Only an exact, complete copy of the listing will serve as the answer.

**Collected material**
-*-

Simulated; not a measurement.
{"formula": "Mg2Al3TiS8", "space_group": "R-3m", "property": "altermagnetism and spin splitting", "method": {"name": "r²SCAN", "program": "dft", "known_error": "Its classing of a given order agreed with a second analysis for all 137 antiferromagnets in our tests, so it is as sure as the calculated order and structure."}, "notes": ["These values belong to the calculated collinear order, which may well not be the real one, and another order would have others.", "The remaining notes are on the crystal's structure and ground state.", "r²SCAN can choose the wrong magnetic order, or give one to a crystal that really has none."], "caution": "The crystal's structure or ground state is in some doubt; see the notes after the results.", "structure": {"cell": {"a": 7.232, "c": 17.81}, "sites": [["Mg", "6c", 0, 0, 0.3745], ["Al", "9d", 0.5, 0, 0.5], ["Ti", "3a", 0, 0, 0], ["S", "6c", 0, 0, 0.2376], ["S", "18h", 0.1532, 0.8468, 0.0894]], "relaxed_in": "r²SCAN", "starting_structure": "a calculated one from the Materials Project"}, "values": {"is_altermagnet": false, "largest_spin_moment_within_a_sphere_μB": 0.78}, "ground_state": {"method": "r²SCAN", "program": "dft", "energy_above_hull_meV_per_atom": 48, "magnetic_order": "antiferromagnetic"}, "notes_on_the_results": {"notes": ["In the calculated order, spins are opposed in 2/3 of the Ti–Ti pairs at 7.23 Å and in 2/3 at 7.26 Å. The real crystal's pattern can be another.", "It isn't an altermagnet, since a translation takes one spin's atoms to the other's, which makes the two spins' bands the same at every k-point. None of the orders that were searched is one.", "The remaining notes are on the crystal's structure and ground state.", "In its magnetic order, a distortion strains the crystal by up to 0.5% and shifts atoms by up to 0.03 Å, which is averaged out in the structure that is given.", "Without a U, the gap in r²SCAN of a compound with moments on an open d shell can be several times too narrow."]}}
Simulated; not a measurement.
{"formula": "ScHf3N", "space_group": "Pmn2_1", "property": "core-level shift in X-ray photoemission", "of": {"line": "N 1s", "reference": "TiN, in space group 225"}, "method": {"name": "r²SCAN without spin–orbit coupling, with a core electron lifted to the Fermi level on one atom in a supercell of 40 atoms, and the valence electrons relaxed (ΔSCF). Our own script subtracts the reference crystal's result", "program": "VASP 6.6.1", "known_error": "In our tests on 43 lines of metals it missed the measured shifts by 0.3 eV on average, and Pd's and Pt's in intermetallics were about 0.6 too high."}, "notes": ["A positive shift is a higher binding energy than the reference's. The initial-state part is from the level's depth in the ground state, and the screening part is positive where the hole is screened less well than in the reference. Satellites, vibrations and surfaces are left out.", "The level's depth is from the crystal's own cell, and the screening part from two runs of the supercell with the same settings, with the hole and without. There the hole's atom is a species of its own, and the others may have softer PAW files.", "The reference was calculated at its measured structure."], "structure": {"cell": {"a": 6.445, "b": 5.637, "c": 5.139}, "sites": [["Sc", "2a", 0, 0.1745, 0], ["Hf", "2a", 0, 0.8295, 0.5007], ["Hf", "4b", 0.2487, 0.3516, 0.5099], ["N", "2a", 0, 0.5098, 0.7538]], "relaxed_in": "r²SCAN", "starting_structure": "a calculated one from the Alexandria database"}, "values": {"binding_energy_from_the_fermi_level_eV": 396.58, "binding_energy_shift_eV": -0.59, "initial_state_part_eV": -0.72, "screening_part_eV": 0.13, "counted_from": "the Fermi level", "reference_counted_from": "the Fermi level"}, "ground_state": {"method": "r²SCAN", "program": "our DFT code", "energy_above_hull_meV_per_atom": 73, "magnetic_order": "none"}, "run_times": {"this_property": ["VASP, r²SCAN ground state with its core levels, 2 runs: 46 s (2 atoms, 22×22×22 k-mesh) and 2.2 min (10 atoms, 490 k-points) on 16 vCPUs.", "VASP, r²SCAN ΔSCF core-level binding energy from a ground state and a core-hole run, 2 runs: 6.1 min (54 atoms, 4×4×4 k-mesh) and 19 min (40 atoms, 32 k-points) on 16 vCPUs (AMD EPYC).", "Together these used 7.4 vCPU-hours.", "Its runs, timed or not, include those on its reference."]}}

-*-

**Solution for this exercise**
Simulated; not a measurement.
{"formula": "Mg2Al3TiS8", "space_group": "R-3m", "property": "altermagnetism and spin splitting", "method": {"name": "r²SCAN", "program": "dft", "known_error": "Its classing of a given order agreed with a second analysis for all 137 antiferromagnets in our tests, so it is as sure as the calculated order and structure."}, "notes": ["These values belong to the calculated collinear order, which may well not be the real one, and another order would have others.", "The remaining notes are on the crystal's structure and ground state.", "r²SCAN can choose the wrong magnetic order, or give one to a crystal that really has none."], "caution": "The crystal's structure or ground state is in some doubt; see the notes after the results.", "structure": {"cell": {"a": 7.232, "c": 17.81}, "sites": [["Mg", "6c", 0, 0, 0.3745], ["Al", "9d", 0.5, 0, 0.5], ["Ti", "3a", 0, 0, 0], ["S", "6c", 0, 0, 0.2376], ["S", "18h", 0.1532, 0.8468, 0.0894]], "relaxed_in": "r²SCAN", "starting_structure": "a calculated one from the Materials Project"}, "values": {"is_altermagnet": false, "largest_spin_moment_within_a_sphere_μB": 0.78}, "ground_state": {"method": "r²SCAN", "program": "dft", "energy_above_hull_meV_per_atom": 48, "magnetic_order": "antiferromagnetic"}, "notes_on_the_results": {"notes": ["In the calculated order, spins are opposed in 2/3 of the Ti–Ti pairs at 7.23 Å and in 2/3 at 7.26 Å. The real crystal's pattern can be another.", "It isn't an altermagnet, since a translation takes one spin's atoms to the other's, which makes the two spins' bands the same at every k-point. None of the orders that were searched is one.", "The remaining notes are on the crystal's structure and ground state.", "In its magnetic order, a distortion strains the crystal by up to 0.5% and shifts atoms by up to 0.03 Å, which is averaged out in the structure that is given.", "Without a U, the gap in r²SCAN of a compound with moments on an open d shell can be several times too narrow."]}}
Simulated; not a measurement.
{"formula": "ScHf3N", "space_group": "Pmn2_1", "property": "core-level shift in X-ray photoemission", "of": {"line": "N 1s", "reference": "TiN, in space group 225"}, "method": {"name": "r²SCAN without spin–orbit coupling, with a core electron lifted to the Fermi level on one atom in a supercell of 40 atoms, and the valence electrons relaxed (ΔSCF). Our own script subtracts the reference crystal's result", "program": "VASP 6.6.1", "known_error": "In our tests on 43 lines of metals it missed the measured shifts by 0.3 eV on average, and Pd's and Pt's in intermetallics were about 0.6 too high."}, "notes": ["A positive shift is a higher binding energy than the reference's. The initial-state part is from the level's depth in the ground state, and the screening part is positive where the hole is screened less well than in the reference. Satellites, vibrations and surfaces are left out.", "The level's depth is from the crystal's own cell, and the screening part from two runs of the supercell with the same settings, with the hole and without. There the hole's atom is a species of its own, and the others may have softer PAW files.", "The reference was calculated at its measured structure."], "structure": {"cell": {"a": 6.445, "b": 5.637, "c": 5.139}, "sites": [["Sc", "2a", 0, 0.1745, 0], ["Hf", "2a", 0, 0.8295, 0.5007], ["Hf", "4b", 0.2487, 0.3516, 0.5099], ["N", "2a", 0, 0.5098, 0.7538]], "relaxed_in": "r²SCAN", "starting_structure": "a calculated one from the Alexandria database"}, "values": {"binding_energy_from_the_fermi_level_eV": 396.58, "binding_energy_shift_eV": -0.59, "initial_state_part_eV": -0.72, "screening_part_eV": 0.13, "counted_from": "the Fermi level", "reference_counted_from": "the Fermi level"}, "ground_state": {"method": "r²SCAN", "program": "our DFT code", "energy_above_hull_meV_per_atom": 73, "magnetic_order": "none"}, "run_times": {"this_property": ["VASP, r²SCAN ground state with its core levels, 2 runs: 46 s (2 atoms, 22×22×22 k-mesh) and 2.2 min (10 atoms, 490 k-points) on 16 vCPUs.", "VASP, r²SCAN ΔSCF core-level binding energy from a ground state and a core-hole run, 2 runs: 6.1 min (54 atoms, 4×4×4 k-mesh) and 19 min (40 atoms, 32 k-points) on 16 vCPUs (AMD EPYC).", "Together these used 7.4 vCPU-hours.", "Its runs, timed or not, include those on its reference."]}}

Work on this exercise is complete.